I get over a million unique visitors a year (as you may know, web hosting companies provide incredibly detailed statistics). But over a quarter of those visitors (28% at the latest count) only look at one page; presumably they then decide it is not for them and they move on. I get appreciative notes from people like you who stick around—and many thanks for them—but all I know about the others is that they did not stick around, because visiting a web-page is not like picking up (still less, buying) a book.

And for me that means that I can mess about a bit. I'm not constrained by much of a contract with the reader, and certainly no financial one. I can do my "heterodoxy" stuff, without taking it too seriously; see http://www.doceo.co.uk/heterodoxy/index.htm I can crack jokes, and if some people don't like them and move on, that is no big deal. I can take risks.
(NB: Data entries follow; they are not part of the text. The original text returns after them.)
{"compound": "C16H14O7", "space_group": "P-1", "method": "r2SCAN+rVV10", "⟨q_Bader⟩(C) [e]": 0.45, "⟨q_Bader⟩(H) [e]": 0.08, "⟨q_Bader⟩(O) [e]": -1.18}
{"compound": "La₃Ge₄ (lanthanum germanide)", "space_group": "Immm, orthorhombic", "method": "r²SCAN", "⟨q_Bader⟩(La) [e]": 1.33, "⟨q_Bader⟩(Ge) [e]": -1.00}
{"compound": "Hf3RhC", "space_group": "Cmcm", "method": "r²SCAN", "⟨q_Bader⟩(Hf) [e]": 1.49, "⟨q_Bader⟩(Rh) [e]": -2.21, "⟨q_Bader⟩(C) [e]": -2.26}
{"compound": "Ni-Sn compound Ni₇Sn₃", "space_group": "C2/m, monoclinic", "method": "r²SCAN", "⟨q_Bader⟩(Ni) [e]": -0.20, "⟨q_Bader⟩(Sn) [e]": 0.48}
{"compound": "HgCr2(P2O7)2", "space_group": "P-1", "method": "r2SCAN+U", "⟨q_Bader⟩(Hg) [e]": 1.23, "⟨q_Bader⟩(Cr) [e]": 2.01, "⟨q_Bader⟩(P) [e]": 3.89, "⟨q_Bader⟩(O) [e]": -1.49}
{"compound": "V-Rh-Zn-Sn compound VRh₄Zn₂Sn", "space_group": "P4/mmm, tetragonal", "method": "r²SCAN", "⟨q_Bader⟩(V) [e]": 1.25, "⟨q_Bader⟩(Rh) [e]": -0.72, "⟨q_Bader⟩(Zn) [e]": 0.43, "⟨q_Bader⟩(Sn) [e]": 0.78}
{"compound": "Sc₃Rh₂Si₄ (scandium rhodium silicide)", "space_group": "Pnma, orthorhombic", "method": "r²SCAN", "⟨q_Bader⟩(Sc) [e]": 1.56, "⟨q_Bader⟩(Rh) [e]": -1.42, "⟨q_Bader⟩(Si) [e]": -0.46}
{"compound": "Ca₂NiWO₆ (calcium nickel tungsten oxide)", "space_group": "C2/m, monoclinic", "method": "r2SCAN+U", "⟨q_Bader⟩(Ca) [e]": 1.62, "⟨q_Bader⟩(Ni) [e]": 1.38, "⟨q_Bader⟩(W) [e]": 3.18, "⟨q_Bader⟩(O) [e]": -1.30}
{"compound": "LiCaBiCl₆ (lithium calcium bismuth chloride)", "space_group": "P3̄1c, trigonal", "method": "r2SCAN+rVV10", "⟨q_Bader⟩(Li) [e]": 0.93, "⟨q_Bader⟩(Ca) [e]": 1.59, "⟨q_Bader⟩(Bi) [e]": 1.75, "⟨q_Bader⟩(Cl) [e]": -0.71}
{"compound": "La-Hf-Pd compound La₂HfPd₉", "space_group": "P4/mmm, tetragonal", "method": "r²SCAN", "⟨q_Bader⟩(La) [e]": 1.45, "⟨q_Bader⟩(Hf) [e]": 1.84, "⟨q_Bader⟩(Pd) [e]": -0.53}
{"compound": "La-Mg-Ag compound La₃MgAg", "space_group": "Cmcm, orthorhombic", "method": "r²SCAN", "⟨q_Bader⟩(La) [e]": 0.65, "⟨q_Bader⟩(Mg) [e]": -0.47, "⟨q_Bader⟩(Ag) [e]": -1.49}
{"compound": "β-lithium boron nitride", "method": "r²SCAN", "⟨q_Bader⟩(Li) [e]": 0.88, "⟨q_Bader⟩(B) [e]": 2.09, "⟨q_Bader⟩(N) [e]": -2.36}
{"compound": "C₁₄H₈CuN₆O₂", "space_group": "P1̄, triclinic", "method": "r2SCAN+rVV10", "⟨q_Bader⟩(Cu) [e]": 1.08, "⟨q_Bader⟩(C) [e]": 0.37, "⟨q_Bader⟩(O) [e]": -0.58, "⟨q_Bader⟩(N) [e]": -1.01, "⟨q_Bader⟩(H) [e]": 0.12}
{"compound": "Pd3 Se2 Te2", "space_group": "C2/m, monoclinic", "method": "r²SCAN", "⟨q_Bader⟩(Pd) [e]": 0.06, "⟨q_Bader⟩(Te) [e]": 0.21, "⟨q_Bader⟩(Se) [e]": -0.30}
{"compound": "TlScW₂O₈ (thallium scandium tungsten oxide)", "space_group": "C2/c, monoclinic", "method": "r²SCAN", "⟨q_Bader⟩(Tl) [e]": 0.86, "⟨q_Bader⟩(Sc) [e]": 2.19, "⟨q_Bader⟩(W) [e]": 3.09, "⟨q_Bader⟩(O) [e]": -1.15}
{"compound": "weberite Na₂NiCrF₇", "method": "r2SCAN+U", "⟨q_Bader⟩(Na) [e]": 0.92, "⟨q_Bader⟩(Ni) [e]": 1.51, "⟨q_Bader⟩(Cr) [e]": 2.06, "⟨q_Bader⟩(F) [e]": -0.77}
{"compound": "Hf-Rh-Ga compound HfRhGa₂", "space_group": "Cmcm, orthorhombic", "method": "r²SCAN", "⟨q_Bader⟩(Hf) [e]": 1.64, "⟨q_Bader⟩(Rh) [e]": -1.36, "⟨q_Bader⟩(Ga) [e]": -0.14}
{"compound": "V7Zn", "space_group": "R-3m", "method": "r²SCAN", "⟨q_Bader⟩(V) [e]": 0.12, "⟨q_Bader⟩(Zn) [e]": -0.82}
{"compound": "Zr-Zn compound Zr₅Zn₄", "space_group": "P6₃/mcm, hexagonal", "method": "r²SCAN", "⟨q_Bader⟩(Zr) [e]": 0.98, "⟨q_Bader⟩(Zn) [e]": -1.23}
{"compound": "P2 Pb3 S8", "space_group": "P2₁3, cubic", "method": "r2SCAN+rVV10", "⟨q_Bader⟩(Pb) [e]": 1.17, "⟨q_Bader⟩(P) [e]": 1.54, "⟨q_Bader⟩(S) [e]": -0.82}
{"compound": "B1 Te2 Y5", "space_group": "Pbam, orthorhombic", "method": "r2SCAN+rVV10", "⟨q_Bader⟩(Y) [e]": 1.23, "⟨q_Bader⟩(B) [e]": -2.55, "⟨q_Bader⟩(Te) [e]": -1.79}
{"compound": "BaPdHfSe₃ (barium palladium hafnium selenide)", "space_group": "Cmcm, orthorhombic", "method": "r²SCAN", "⟨q_Bader⟩(Ba) [e]": 1.42, "⟨q_Bader⟩(Pd) [e]": -0.22, "⟨q_Bader⟩(Hf) [e]": 2.06, "⟨q_Bader⟩(Se) [e]": -1.08}
{"compound": "Mg5Pd6Cu", "space_group": "Immm", "method": "r²SCAN", "⟨q_Bader⟩(Mg) [e]": 1.59, "⟨q_Bader⟩(Pd) [e]": -1.33, "⟨q_Bader⟩(Cu) [e]": 0.06}
{"compound": "Ti2Rh3Ir3", "space_group": "Pmmm", "method": "r²SCAN", "⟨q_Bader⟩(Ti) [e]": 1.60, "⟨q_Bader⟩(Rh) [e]": -0.39, "⟨q_Bader⟩(Ir) [e]": -0.68}
{"compound": "GaSi₆₄ (gallium silicide)", "space_group": "P4̄3m, cubic", "method": "r²SCAN", "⟨q_Bader⟩(Ga) [e]": 0.29, "⟨q_Bader⟩(Si) [e]": 0.00}
{"compound": "La-Ir-Zn compound La₂IrZn₂", "space_group": "C2/m, monoclinic", "method": "r²SCAN", "⟨q_Bader⟩(La) [e]": 1.30, "⟨q_Bader⟩(Ir) [e]": -1.63, "⟨q_Bader⟩(Zn) [e]": -0.49}
{"compound": "C₈H₈Br₂", "space_group": "P2₁/c, monoclinic", "method": "r2SCAN+rVV10", "⟨q_Bader⟩(C) [e]": -0.03, "⟨q_Bader⟩(H) [e]": 0.05, "⟨q_Bader⟩(Br) [e]": -0.09}
{"compound": "B6 In4 O15", "space_group": "R3, rhombohedral", "method": "r²SCAN", "⟨q_Bader⟩(In) [e]": 2.05, "⟨q_Bader⟩(B) [e]": 2.43, "⟨q_Bader⟩(O) [e]": -1.52}
{"compound": "Ta-Mn-Al compound Ta₆MnAl₆", "space_group": "R3̄m, rhombohedral", "method": "r²SCAN", "⟨q_Bader⟩(Ta) [e]": 0.18, "⟨q_Bader⟩(Mn) [e]": -2.39, "⟨q_Bader⟩(Al) [e]": 0.22}
{"compound": "dichromium nitride", "space_group": "I4₁/amd, tetragonal", "method": "r²SCAN", "⟨q_Bader⟩(Cr) [e]": 0.85, "⟨q_Bader⟩(N) [e]": -1.69}
{"compound": "Sr₃Zn₂Ge₄ (strontium zinc germanide)", "space_group": "C2/m, monoclinic", "method": "r²SCAN", "⟨q_Bader⟩(Sr) [e]": 1.38, "⟨q_Bader⟩(Zn) [e]": -0.15, "⟨q_Bader⟩(Ge) [e]": -0.96}
{"compound": "RuP₃ (ruthenium phosphide)", "space_group": "P1̄, triclinic", "method": "r²SCAN", "⟨q_Bader⟩(Ru) [e]": 0.19, "⟨q_Bader⟩(P) [e]": -0.06}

I could of course even misrepresent ideas and be sloppy or biassed or unfair about the material, and that is the risk you as a reader take if you decide to trust me. Even Wikipedia is monitored by editors; personal sites aren't. There is no peer review process, and no quality assurance mechanisms. (Actually, I did take the first steps to setting up an "advisory committee" in 2005. Several of the people I approached pointed out it was a bad idea—the Unique Selling Point of the "brand" was my distinctive voice. Of course they may just have been trying to get out of serving on it...) Certainly, no-one should trust just my site.
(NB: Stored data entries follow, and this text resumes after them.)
Calculated properties

Compound	System	Functional	Remark	Result
Al(C2H5)2(acac) adsorbed on Al-terminated RuAl(100)	acac: acetylacetonate	RPBE//rev-vdW-DF2	the same calculation in rev-vdW-DF2 missed its lab check	E_ads (negative if bound) -0.76 eV; formation energy w.r.t. Al(s) + CH4(g) + H2O(g) + H2(g) 6.96 eV
TaCl5/β-Ga2O3(010) adsorption system, bare surface	intact molecule, surface coverage 0.73 nm^-2	HSE06-D3//r2SCAN+rVV10	not checked against measurements; partly dissociated, with a bond stretched by over 18%; the surface is metastable, as it has a lower form; at best metastable, as a reacted form is lower in r2SCAN+rVV10	adsorption energy E_ads (negative = exothermic) -3.93 eV
InMe3 adsorbed on Si(111), with one H on each top Si atom	intact molecule, surface coverage 0.87 nm^-2	rev-vdW-DF2//r2SCAN+rVV10	not checked against measurements	adsorption energy E_ads (negative = exothermic) -0.40 eV
iPrOH adsorbed on amorphous InGaZnO4 with 6.9 OH per nm²	intact molecule, surface coverage 0.86 nm^-2	rev-vdW-DF2//r2SCAN+rVV10	not checked against measurements; one small patch, and a learned potential made the glass; the surface is metastable, as it has a lower form	adsorption energy E_ads (negative = exothermic) -0.94 eV
EtSH adsorbed on amorphous Al2O3 with 7.2 F per nm²	intact molecule, surface coverage 0.90 nm^-2	r2SCAN+rVV10	not checked against measurements; one small patch, and a learned potential made the glass; the surface is metastable, as it has a lower form; a bond of the surface opens	adsorption energy E_ads (negative = exothermic) -1.28 eV
SiMe4 adsorbed on Ge(100)-(2×1), with one Cl on each dimer atom	intact molecule, surface coverage 0.78 nm^-2	ωB97M-V//r2SCAN+rVV10	not checked against measurements	adsorption energy E_ads (negative = exothermic) -0.31 eV
In(acac)3 adsorbed on bare bixbyite In2O3(111)	intact molecule, surface coverage 0.56 nm^-2	HSE06-D3//r2SCAN+rVV10	not checked against measurements; partly dissociated, with a bond stretched by over 18%	adsorption energy E_ads (negative = exothermic) -3.33 eV
SiCl4 adsorbed on bare 4H-SiC(11-20)	coverage 0.93 per nm², intact	RPBE-D3//r2SCAN+rVV10	the same calculation in r2SCAN+rVV10 missed its lab check; at best metastable, as a reacted form is lower in r2SCAN+rVV10	adsorption energy E_ads (negative = exothermic) -0.55 eV
atomic N adsorbed on bare bixbyite Y2O3(111)	adsorbate loading of 0.52 per nm²	r2SCAN+rVV10	not checked against measurements	adsorption energy E_ads (negative = exothermic) -1.94 eV; adsorption energy with respect to 1/2 N2(g) 2.85 eV
(benzene)(1,3-cyclohexadiene)ruthenium adsorbed on amorphous HfO2 with 6.7 OH per nm²	intact molecule, surface coverage 0.84 nm^-2	ωB97M-V//r2SCAN+rVV10	not checked against measurements; one small patch, and a learned potential made the glass	adsorption energy E_ads (negative = exothermic) -1.39 eV
butane adsorbed on α-cristobalite SiO2(101) with 4.9 single silanols per nm²	intact molecule, surface coverage 0.61 nm^-2	r2SCAN+rVV10	this method missed its lab check	adsorption energy E_ads (negative = exothermic) -0.37 eV
Al(N(CH3)2)(CH3)2 adsorbed on Mo(110)	-	rev-vdW-DF2	this method missed its lab check; some starts fell apart, so it may be short-lived	E_ads (negative if bound) -2.44 eV; formation energy w.r.t. Al(s) + CH4(g) + NH3(g) + H2(g) 0.40 eV
atomic F adsorbed on Ir(111), with a quarter layer of O in fcc hollows (2×2)	adsorbate loading of 0.98 per nm²	vdW-DF2	not checked against measurements	adsorption energy E_ads (negative = exothermic) -3.51 eV; adsorption energy with respect to 1/2 F2(g) -2.60 eV
AlH2Br/W(110) adsorption system	-	r2SCAN+rVV10//rev-vdW-DF2	the same calculation in rev-vdW-DF2 missed its lab check; some starts fell apart, so it may be short-lived	E_ads (negative if bound) -3.89 eV; formation energy E_f with respect to solid aluminum and gaseous HBr and H2 -3.99 eV
CH3CCH adsorbed on Al/Ni-terminated NiAl(110) precovered with 12.8 Al per nm²	0.94 nm² cell	optB88-vdW//rev-vdW-DF2	the same calculation in rev-vdW-DF2 missed its lab check on clean surfaces	E_ads (negative if bound) -1.81 eV; change in adsorbate binding energy from the clean surface (positive = weakened, negative = strengthened) 0.13 eV
RuCp2 adsorbed on hydroxylated wurtzite ZnO(0001), with 5.6 bridging OH per nm²	intact molecule, surface coverage 0.92 nm^-2	HSE06-D3//r2SCAN+rVV10	not checked against measurements; the slab has an unscreened polarization field	adsorption energy E_ads (negative = exothermic) -0.81 eV
Sc(acac)3 adsorbed on Al/Sc-terminated Al3Sc(111) precovered with 1.5 acac per nm²	2.03 nm² cell, acac: acetylacetonate	r2SCAN+rVV10//rev-vdW-DF2	the same calculation in rev-vdW-DF2 missed its lab check on clean surfaces	E_ads (negative if bound) -2.50 eV; change in adsorbate binding energy from the clean surface (positive = weakened, negative = strengthened) 0.60 eV
AlCl3(ads) on clean Pt(111)	intact molecule, surface coverage 0.94 nm^-2	RPA@PBEsol//r2SCAN+rVV10	not checked against measurements; counts from the monomer, though the vapour can be largely dimers	adsorption energy E_ads (negative = exothermic) -1.67 eV
Al(C2H5)2Cl adsorbed on Al-terminated γ-TiAl(110)	-	optB88-vdW//rev-vdW-DF2	the same calculation in rev-vdW-DF2 missed its lab check; some starts fell apart, so it may be short-lived	E_ads (negative if bound) -1.49 eV; formation energy w.r.t. Al(s) + CH4(g) + HCl(g) + H2(g) 0.01 eV
surface ring cyclo[CH(CH2CH3)CH2CH2CH2CH2] on Si-terminated IrSi(011) (in the setting with b < a < c)	-	r2SCAN+rVV10//rev-vdW-DF2	the same calculation in rev-vdW-DF2 missed its lab check	E_ads (negative if bound) -0.76 eV; formation energy relative to CH4(g) and H2(g) 4.51 eV
β-Si3N4(0001) surface bearing 6.0 NH2 and 6.0 NH per nm², with adsorbed C2H2	intact molecule, surface coverage 0.67 nm^-2	HSE06-D3//r2SCAN+rVV10	not checked against measurements	adsorption energy E_ads (negative = exothermic) -0.29 eV
phenol adsorbed on hydroxylated anatase TiO2(001), with 4.7 terminal OH per nm²	intact molecule, surface coverage 0.78 nm^-2	r2SCAN+rVV10	not checked against measurements; the real surface's reconstruction is left out	adsorption energy E_ads (negative = exothermic) -0.96 eV
adsorbed TiF3 on the Si termination of C49-TiSi2(021) (indexed with a < c < b)	-	optB88-vdW//rev-vdW-DF2	the same calculation in rev-vdW-DF2 missed its lab check; the surface itself rearranges	E_ads (negative if bound) -2.41 eV; formation energy E_f with respect to solid titanium and gaseous HF and H2 -5.87 eV
Al(iPr-amd)(CH3)2/CoAl(110) (Al/Co termination)	iPr-amd: N,N'-diisopropylacetamidinate	optB88-vdW//rev-vdW-DF2	the same calculation in rev-vdW-DF2 missed its lab check	E_ads (negative if bound) -1.41 eV; formation energy w.r.t. Al(s) + CH4(g) + NH3(g) + H2(g) 4.95 eV
H2S adsorbed on diamond(100)-(2×1) with one H on each dimer atom	intact molecule, surface coverage 0.99 nm^-2	ωB97M-V//r2SCAN+rVV10	not checked against measurements	adsorption energy E_ads (negative = exothermic) -0.18 eV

There is also another, quite different reason for choosing this medium. It is what accounts for its appearance in the first place: and although books can manage it quite well, readers rarely make use of the facility;

Hyperlinks, and non-linear reading. About half of the present material on the "learning" side of the site started life in the form of handouts in the mid-90s. I used to give handouts to support lectures. But they were only about one topic—the topic of the lecture. And it frustrated me that my students, even Master's level students, were not making the connections between the topics. They were not fitting individual ideas into a coherent (or even incoherent—even better) whole. I was impressed by how the "Help" files of various packages used hyperlinks to help create such connections, and I found a package which would build such .hlp files from word-processor files. So I distributed these things on floppy discs... Eventually, web access came along and I put them up there. (Fortunately before VLEs, or the whole thing might have got stuck in that dead-end, but that's another story...) But the hyperlink is critical; it enables readers to construct their own mental image of the topic, rather than being dragged along by an author.
That's the rationale behind the web-sites. The blog is different again.

The point, in terms of teaching? We use many media, and often treat them as interchangeable. They're not. Often the differences don't matter much, but sometimes they do, and they go quite deep.